This year, for the first time, the Design School at London College of Communication offered students the opportunity to become British Council Venice Fellows and to work at the British Pavilion during the Venice Biennale, one of the world’s most prestigious cultural events.

The Venice Fellowships were set up by the British Council to strengthen the British Pavilion as a platform for ideas, research, education and collaboration. Fellows divide their time between invigilating the British Pavilion and pursuing individual research shaped by the focus of the biennale. This year the theme of the 16th International Architecture Exhibition is ‘Freespace’, an exploration of unfinished, reused or co-opted spaces which have been re-imagined in creative, informal and improvised ways.

Venice Fellows are supported by a grant, co-funded by the British Council and London College of Communication, which covers travel, accommodation and subsistence costs for a month. Fellows are selected through a competitive application process via LCC and then interviewed by the British Council. Successful candidates were Laura Fogar from MA Graphic Branding and Identity, Cate Rickards from MA Graphic Media Design and Claire Alexis from MA Interaction Design Communication.

Dr Nicky Ryan, Dean of Design visited Laura Fogar in Venice to find out what it was like to be a Fellow and to see if she had any advice for future applicants…

The sun was shining across a sparkling lagoon when I met Laura outside of the British Pavilion in the Venice Giardini. She began by taking me on a tour of the pavilion, explaining the theme of ‘Island’ and the influences which had inspired its creation by Caruso St John Architects and artist Marcus Taylor.
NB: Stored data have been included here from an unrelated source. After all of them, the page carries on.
Computed values

Q: What does DFT-r2SCAN give for PdAg3 [I4/mmm] (remark: doubtful)?
A: The average Fermi velocity is 11.19 10⁵ m/s.

Q: What does rMS-RPBEl give for trigonal Mo$_2$V$_2$SSe$_7$ [P3m1, No. 156]?
A: The magnetic moment is 0.2 μ_B/atom.

As measured, unstrained Ni0.5Pt0.5 (alloy, Fm-3m) has an ordered moment of 0.28 μB (for Ni, magnetic diffuse neutron scattering).
Task: estimate the rev-vdW-DF2 result for NiPt [R-3m] (+2.25% biaxial strain in the (10-10) plane).
Answer: density of states within about 0.2 eV of the Fermi energy 1.553 states/eV per atom, average Fermi velocity 3.163 10⁵ m/s, spin polarization around the Fermi energy -66.62 % and largest on-site spin moment 0.766 Bohr magnetons

Measurements on unstrained V2O3 (R-3c) find an ordered moment of 1.2 μB (for V).
Task: estimate the DFT (LDA) result for corundum V$_2$O$_3$ (biaxial ε$_∥$ = -3%, (10$\bar{1}$0) plane).
Answer: density of states within about 0.2 eV of the Fermi energy 0.880 states/eV per atom, spin polarization around the Fermi energy -0.11 % and largest on-site spin moment 0.501 Bohr magnetons

Q: What does MACE-MPA-0+D3(BJ) (machine-learned potential) give for HfZr2TiO8 [Pm] (+1% biaxial strain in the (001) plane)?
A: The mean atomic volume is 20 Å^3/atom.

Q: What does r²SCAN+rVV10 give for MnRh2 [C2/m] (remark: not the ground state)?
A: The density of states within about 0.2 eV of the Fermi energy is 1.021 states/eV per atom, the spin polarization around the Fermi energy is 41.37 % and the largest on-site spin moment is 3.825 Bohr magnetons.

Q: What does DFT-HSE06 give for CuAlBr4 [I-4] (remark: doubtful)?
A: The hole effective mass m$_h$* harmonically averaged over directions is 2.740 m0.

Task: estimate the DFT-PBEsol result for tetragonal Fe$_2$Sr$_2$OS$_2$Cl$_2$ [I4/mmm, No. 139].
Answer: lowest zone-center optical phonon frequency (negative if imaginary) -49.99 cm^-1

In experiments on unstrained MgGeO3 (Pbca), the optical gap is 5.68 eV (polycrystal, 295 K, diffuse reflectance).
Task: estimate the DFT-PBEsol result for post-perovskite MgGeO$_3$ [Cmcm, No. 63] (biaxial ε$_∥$ = +2%, (010) plane).
Answer: calculated smallest valence-to-conduction band gap at the same k-point 2.455 eV

Q: What does DFT-r2SCAN give for tetragonal Ca-Ga compound CaGa$_6$ [P4/mmm, No. 123]?
A: The mean atomic volume is 20 Å^3/atom.

Task: estimate the r²SCAN+D3(BJ) result for Hf2TiSe3Te3 [P3m1] (at 2 GPa).
Answer: mean atomic volume 25 Å^3/atom

Q: What does PBEsol+SOC give for orthorhombic Co-Cu-Pt compound CoCuPt$_8$ [Cmmm, No. 65]?
A: The density of states within about 0.4 eV of the Fermi energy is 1.363 states/eV per atom, the largest on-site spin moment is 1.883 Bohr magnetons and the largest orbital moment magnitude on any atom is 0.089 Bohr magnetons.

Task: estimate the DFT (LDA) result for TaAu2 [I4/mmm].
Answer: mean atomic volume 17 Å^3/atom

Q: What does DFT-r2SCAN give for trigonal Ca$_2$GdO$_3$ (calcium gadolinium oxide) [P$\bar{3}$m1, No. 164] (remark: not the ground state)?
A: The C$_{13}$ is 80.57 GPa, the C$_{33}$ is 229.4 GPa, the C$_{44}$ is 92.49 GPa, the largest on-site spin moment is 7.028 Bohr magnetons, the polycrystalline Poisson's ratio ν (Hill average) is 0.234 and the longitudinal sound velocity v$_l$ (polycrystalline) is 6.502 km s⁻¹.

Q: What does r²SCAN+rVV10 give for trigonal AcF$_2$I [P$\bar{3}$m1, No. 164]?
A: The calculated energy band gap is 4.8 eV.

Task: estimate the vdW-DF result for tetragonal Nb-Mo-Ir compound NbMo$_5$Ir$_2$ [P$\bar{4}$m2, No. 115].
Answer: density of states within about 0.2 eV of the Fermi energy 1.176 states/eV per atom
Task: estimate the rev-vdW-DF2 result for a nanosheet of NiSnBr6 (R3, #146) (2-layer slab).
Answer: CBM depth below vacuum 5.47 eV

Q: What does DFT-PBEsol give for the (100) face of In3PAs2 (Imm2, #44) (film 8.5 angstroms in thickness)?
A: The CBM depth below vacuum is 4.03 eV.

Q: What does DFT-HSE06 give for the (11-20) face of Sn2SSe (R-3m, #166) (film 8.3 angstroms in thickness)?
A: The CBM depth below vacuum is 3.61 eV.

Task: estimate the PBE+D3(BJ) result for a nanosheet of Sn3Se5S (remark: doubtful).
Answer: CBM depth below vacuum 4.91 eV

Task: estimate the DFT-PBE result for the (11-20) surface of wurtzite InP (P63mc) (8.4 Å film).
Answer: CBM depth below vacuum 3.96 eV
As measured, InP (F-43m) has an electron affinity of 4.35 eV.

Q: What does DFT-PBEsol give for a (001) slab of aluminium nitride (t ≈ 10 Å, outermost Al atoms replaced with Sc)?
A: The CBM depth below vacuum is 2.20 eV.

Q: What does PBE+D3(BJ) give for a sheet of Bi3SbTe6 (Pm) (1 layer)?
A: The CBM depth below vacuum is 4.28 eV.

Task: estimate the DFT-r2SCAN result for a nanosheet of boron nitride (P-6m2, #187) (3-layer slab).
Answer: CBM depth below vacuum 0.97 eV
In experiments on BN (cubic, F-43m), the electron affinity is -0.3 eV.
r2SCAN predicts that TiNi7 (No. 187) has an enthalpy of formation of -0.1 eV/atom. r2SCAN gives Ba2Ag4Ga3Ge (No. 115) an enthalpy of formation of -0.3 eV/atom.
First-principles data

## Zn2CdTe3 (space group Cmc21)
DFT-PBE results
formation energy from the elements: -0.45 eV/atom

## Ca2BeF6 (space group Immm)
PBE+D3(BJ) results
formation energy from the elements: -3.48 eV/atom

## HfFe6Ge6-type Mn6GdGe6
PBE+U results
formation energy from the elements: -0.29 eV/atom

## VPbH8 (space group #38)
DFT-PBE results
remark: not the ground state
formation energy from the elements: 0.36 eV/atom

## AlGaSc2O6 (space group #146)
DFT (LDA) results
remark: doubtful: it includes the strain energy of another functional's geometry
formation energy from the elements: -3.30 eV/atom

## AlGa2Sb3 (space group #156), P3m1 ordering, 17% unlike pairs
RPBE results
remark: doubtful: it includes the strain energy of another functional's geometry
formation energy from the elements: -0.18 eV/atom

## lutetium orthotantalate (space group #115)
DFT-r2SCAN results
remark: doubtful: it includes the strain energy of another functional's geometry
formation energy from the elements: -3.45 eV/atom

## SnAu2Ag (space group #216)
DFT-PBE results
formation energy from the elements: -0.03 eV/atom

This year the British Pavilion has caused some controversy by leaving the original galleries empty, bar the traces of previous exhibitions, while constructing a new temporary space on the roof, open to the skies, surrounded by trees and offering magnificent views.

After my tour, we ascended the scaffolding stairs to the elevated piazza and found a space in the shade to talk about Laura’s experiences of being a Venice Fellow and what she had learned so far. Laura told me that her responsibilities in terms of invigilation included looking after visitors and engaging them with the exhibition; housekeeping, health and safety and working as part of a team to ensure that everything runs smoothly. She invigilates for four days and has three days to undertake her personal research.
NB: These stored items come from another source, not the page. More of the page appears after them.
Computed values

[r2SCAN] monoclinic yttrium hafnium nitride Y₂Hf₂N₃ [C2/m]: L* = 68, a* = 5, b* (CIELAB color) = 2, CIELAB chroma = 5
[r2SCAN] monoclinic intermetallic NiIr [C2/m]: L* = 89, a* = 0.00, b* (CIELAB color) = 4, CIELAB chroma = 4
[r2SCAN] cubic Ti₃HfCN₃ [Pm3̄m]: L* = 67, a* = 16, b* (CIELAB color) = 19, CIELAB chroma = 25
[r2SCAN] orthorhombic intermetallic ZrIrPdCu [Pmmm]: L* = 84, a* = -1, b* (CIELAB color) = -1, CIELAB chroma = 1
[r2SCAN] tetragonal intermetallic Ti₂VIn [P4/mmm]: L* = 77, a* = -3, b* (CIELAB color) = -1, CIELAB chroma = 3
[r2SCAN] MgNi6Al5 [Immm]: L* = 68, a* = 5, b* (CIELAB color) = -10, CIELAB chroma = 11
[r2SCAN] CaZrCu2 [P4/mmm]: L* = 75, a* = 2, b* (CIELAB color) = 8, CIELAB chroma = 8
[r2SCAN] trigonal strontium copper silver antimonide SrCu₂AgSb₂ [P3̄m1]: L* = 69, a* = -4, b* (CIELAB color) = -5, CIELAB chroma = 7
[r2SCAN] cubic strontium magnesium rhodium oxide Sr₄MgRh₃O₁₂ [Im3̄m]: L* = 63, a* = -4, b* (CIELAB color) = 13, CIELAB chroma = 14
[r2SCAN] hexagonal iridium tantalum sulfide Ir₂Ta₉S₆ [P6̄2m]: L* = 76, a* = 2, b* (CIELAB color) = 3, CIELAB chroma = 4
[r2SCAN] SrMg4Pd [Pmma]: L* = 87, a* = -2, b* (CIELAB color) = -2, CIELAB chroma = 3
[r2SCAN] monoclinic ordered Y₃GeTe₀.₅S₁.₅ [C2/m]: L* = 63, a* = 2, b* (CIELAB color) = 0.00, CIELAB chroma = 2
[r2SCAN] hexagonal intermetallic ThNi₂Al₃ [P6/mmm]: L* = 78, a* = 1, b* (CIELAB color) = 9, CIELAB chroma = 9
[r2SCAN] Mg5Ni6Ge [Immm]: L* = 75, a* = 6, b* (CIELAB color) = 5, CIELAB chroma = 8
[r2SCAN] rhombohedral intermetallic Li₂AgAl₂ [R3̄m]: L* = 80, a* = -2, b* (CIELAB color) = 1, CIELAB chroma = 2
[r2SCAN+rVV10] tetragonal intermetallic LaIrIn₂Bi [P4/mmm]: L* = 78, a* = -1, b* (CIELAB color) = 1, CIELAB chroma = 1
[r2SCAN] trigonal intermetallic LaScPt₂Ga₂ [P3̄m1]: L* = 70, a* = 9, b* (CIELAB color) = -1, CIELAB chroma = 9
[r2SCAN] tetragonal intermetallic BaCaMg [I4mm]: L* = 80, a* = 3, b* (CIELAB color) = 7, CIELAB chroma = 8
[r2SCAN] tetragonal potassium palladium oxide K₄PdO₄ [I4/m]: L* = 47, a* = 22, b* (CIELAB color) = 24, CIELAB chroma = 33
[r2SCAN] tetragonal neodymium ruthenium silicide NdRuSi₃ [I4mm]: L* = 79, a* = 0.00, b* (CIELAB color) = 0.00, CIELAB chroma = 0.00
[r2SCAN] hexagonal intermetallic La₅Al₅Sn [P6̄m2]: L* = 80, a* = 1, b* (CIELAB color) = 0.00, CIELAB chroma = 1
[r2SCAN+rVV10] monoclinic NbTeSe₂ [P2/m]: L* = 73, a* = 3, b* (CIELAB color) = 15, CIELAB chroma = 16
[r2SCAN] orthorhombic intermetallic MgTi₅Rh₆ [Immm]: L* = 73, a* = 0.00, b* (CIELAB color) = -3, CIELAB chroma = 3
[r2SCAN] tetragonal intermetallic Hf₄MoZn₃ [P4/mmm]: L* = 77, a* = 0.00, b* (CIELAB color) = 3, CIELAB chroma = 3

Laura’s research for her Masters Final Project was particularly relevant to the theme of Freespace as it was about preserving empty spaces and highlighting their importance to the urban landscape. During her time as a Venice Fellow she is using her personal experience of the exhibition to think about ways that institutions can communicate complex concepts to global audiences. Peer feedback and crits are supporting her in the development of this work which she will exhibit in the British Council exhibition and a group show with other Fellows.
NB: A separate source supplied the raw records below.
Calculated properties

monoclinic ZrO2 (110)/triclinic HfZrO4 (110) [baddeleyite (110)] heterojunction
functional: r2SCAN+rVV10 with HSE06 band edges
ΔEv (ZrO2 relative to HfZrO4): -0.00845 eV
ΔEc (ZrO2 relative to HfZrO4): -0.175 eV

BaTe (100)/RbTmO2 (10-14) heterojunction, lattice match 2
functional: r2SCAN+rVV10 with HSE06 band edges
remark: 4f levels left out
ΔEv (BaTe relative to RbTmO2): 1.22 eV
ΔEc (BaTe relative to RbTmO2): -1.85 eV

First-principles data

[RPBE] aluminum nitride in No. 186, wurtzite, uniaxial tension along [10-10], all other stress components relaxed (remark: the same calculation in r2SCAN missed its lab check): ideal tensile strength (ITS, first local maximum in true stress) = 39.8 GPa
[r²SCAN] Si in Fd-3m, ordered alloy with Sn on 1 of 16 Si sites, neutral Si15Sn cell of symmetry F-43m, in tension along [111], other stresses relaxed (remark: not checked against measurements; earlier instabilities weren't tested): ideal tensile strength (ITS, first local maximum in true stress) = 19.1 GPa, engineering tensile strain at peak stress = 17.5 %, change in ideal tensile strength relative to the pure host = -10.5 %
[GGA-PBEsol] molybdenum in No. 229, relaxed [100] tensile loading at a fixed hydrostatic pressure of 4 GPa, with the pressurized crystal as the stress and strain reference (remark: not checked against measurements): ideal tensile strength (ITS, first local maximum in true stress) = 31.1 GPa, engineering tensile strain at peak stress = 12.5 %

Computed values

formula & space group & system & method & remark & result & measured \\
\hline
Mg2CdZn3O6 & Pmmm, no. 47 & - & PBEsol & doubtful: the cell and its end members may not have kept one structure & mixing energy relative to MgZnO2 and CdZnO2 in the Pmmm structure 31.81 meV/atom & - \\
Mg4SnSiO8 & F-43m & Al substituting for Mg, 1 in 8 & PET-OMAD-S (machine-learned potential) & - & substitution energy 0.72 eV & - \\
potassium triselenide & Cc, no. 9 & Sb-for-Se substitution (5-fold site), 1 in 18 & PW91 & - & net spin magnetization integrated over the cell 1 μ_B; maximum local spin moment 0.196 μ_B & - \\
PtSSe & P-3m1 & neutral H interstitial, 24-atom cell, from the pure elements & rVV10 & doubtful: it includes the strain energy of another functional's geometry & formation energy E_f 0.93 eV & - \\
ordered Co2Si0.5Ge0.5 & Pmc2_1, no. 26 & Fe-for-Co substitution (next to 8 Co, 3 Ge and 2 Si), 6.25% Fe & PBEsol & - & mean density of states in a window of roughly ±0.4 eV centred on E_F 1.031 states/eV per atom; spin polarisation of the electronic states near the Fermi level -13.76 %; net spin magnetization integrated over the cell 6.191 μ_B; maximum local spin moment 1.370 μ_B & - \\
CdInAlO4 & Imma & Sb substituting for Cd, 1 in 4 & PBEsol & - & lattice parameter a 5.941 Å; unit-cell parameter b 6.564 Å; c lattice constant 8.813 Å; ⟨d_NN⟩ (dopant site, 4-fold coordination) 2.165 Å; per-atom volume change ΔV/V_0 1.174 % & - \\
TaWC & P3m1 & - & r2SCAN+rVV10 & - & average volume per atom 13.0 Å3/atom & - \\
CrTaO4 & Pmn21 & - & WC & - & net spin moment 0.50 μB per atom & - \\
TaSe2 & - & Sb substituting for Ta in a sheet, 8.33% Sb & PBE & - & workfunction 5.41 eV & - \\
face-centered cubic titanium (110) surface & - & 14.3 Å film & PBEsol & - & average nearest-neighbor distance 2.793 Å; geometric slab thickness excluding atomic radii 12.66 Å; shortest interatomic distance 2.734 Å & - \\
Be3Y2As4 & P-6m2, no. 187 & - & PBE & - & ΔH_f -0.53 eV per atom & - \\
altaite (lead(II) telluride) & - & - & PBE & - & calculated VBM–CBM gap 0.61 eV & band gap = 0.29 eV (bulk) \\
PtPdSi & I-4m2 & (100) surface, 8.1 Å film & r2SCAN & - & mean density of states in a window of roughly ±0.2 eV centred on E_F 0.402 states/eV per atom & - \\
ordered W0.5Mo0.5 & Imma, no. 74 & - & r2SCAN & - & average volume per atom 15.8 Å3/atom & - \\
Pb2TiSnO6 & Fm-3m, no. 225 & - & MACE-MPA-0 (machine-learned potential) & - & ΔH_f -1.98 eV per atom & - \\
Co & Fm-3m & (001) surface, 12.1 Å film & PBEsol & - & average nearest-neighbor distance 2.424 Å; geometric slab thickness excluding atomic radii 10.29 Å; shortest interatomic distance 2.405 Å & - \\
Nb2WVO8 & P2/m, no. 10 & - & LDA & - & lattice parameter a 4.791 Å; unit-cell parameter b 2.814 Å; c lattice constant 9.583 Å & - \\
FePTe3 & R-3, no. 148 & two-dimensional crystal, 1 layer & r2SCAN+rVV10 & - & electron affinity 4.76 eV & - \\
SrCaZrTiO6 & I-4, no. 82 & - & rigid-ion Morse (force field) & - & average volume per atom 12.7 Å3/atom & - \\
TiSi2O6 & C222, no. 21 & N-for-O substitution (next to 2 Si), 16.7% N & r2SCAN & - & net spin magnetization integrated over the cell 1 μ_B; maximum local spin moment 0.569 μ_B & - \\
TiSiC2 & P63mc & - & PBE & - & ΔH_f -0.12 eV per atom & - \\
ordered Mg0.25Zn0.75O (010) surface & Amm2, no. 38 & 4.0 Å film & PET-OMat-S+D3(BJ) (machine-learned potential) & - & surface energy per unit area 2.78 J/m² & - \\
ordered In0.5Ga0.5Te (11-20) surface & R-3m, no. 166 & 4.2 Å film & RPBE & - & calculated lowest direct bandgap 0.750 eV & - \\
HfZrS4 & - & sheet & PBEsol & - & electron affinity 5.33 eV & - \\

DFT results

With r2SCAN, we obtain for Hf3Si2 [P4/mbm] (-1% biaxial strain in the (110) plane) a lattice constant a of 6.988 Å, a lattice constant c of 3.625 Å, a density of 11.10 g/cm3, an average nearest-neighbor distance ⟨dNN⟩ of 2.609 Å, a minimum first-shell distance around Hf of 2.691 Å and a first-shell Hf bond distance (max.) of 2.783 Å. Experimentally, unstrained Hf3Si2 (P4/mbm) has a = 6.988, c = 3.675 Å (X-ray diffraction). Experimentally, unstrained Hf3Si2 (U3Si2 type, P4/mbm) has a density of 10.92 g/cm³.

Simulation summary

[LDA] Pb2Ni3S2 (R-3m, no. 166): calculated energy gap between occupied and unoccupied states = 0.000 eV
[PBEsol] In2GaAl2As5 (Cm), neutral Ga-on-Al antisite (site 2 of 2), 30-atom cell: calculated energy gap between occupied and unoccupied states = 0.103 eV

The main benefits of the Fellowship from Laura’s perspective have been working with and learning from colleagues from a diversity of disciplines, building a network of contacts, experiencing team work, understanding how large exhibitions and their related communications function, working with international audiences and having the opportunity to live in Venice, a UNESCO World Heritage site. She says that being part of the Biennale has been inspiring and provided a space for critical reflection and personal development.

Before I said goodbye to Laura, her closing advice to future applicants was “This is a great opportunity. Do not consider a Venice Fellowship to be a distraction from progressing your career aspirations and getting a job. Being a Venice Fellow is a real job and so much more! This is a once in a lifetime opportunity to work in an amazing setting with enthusiastic colleagues and to be part of a friendly, dynamic and creative community.”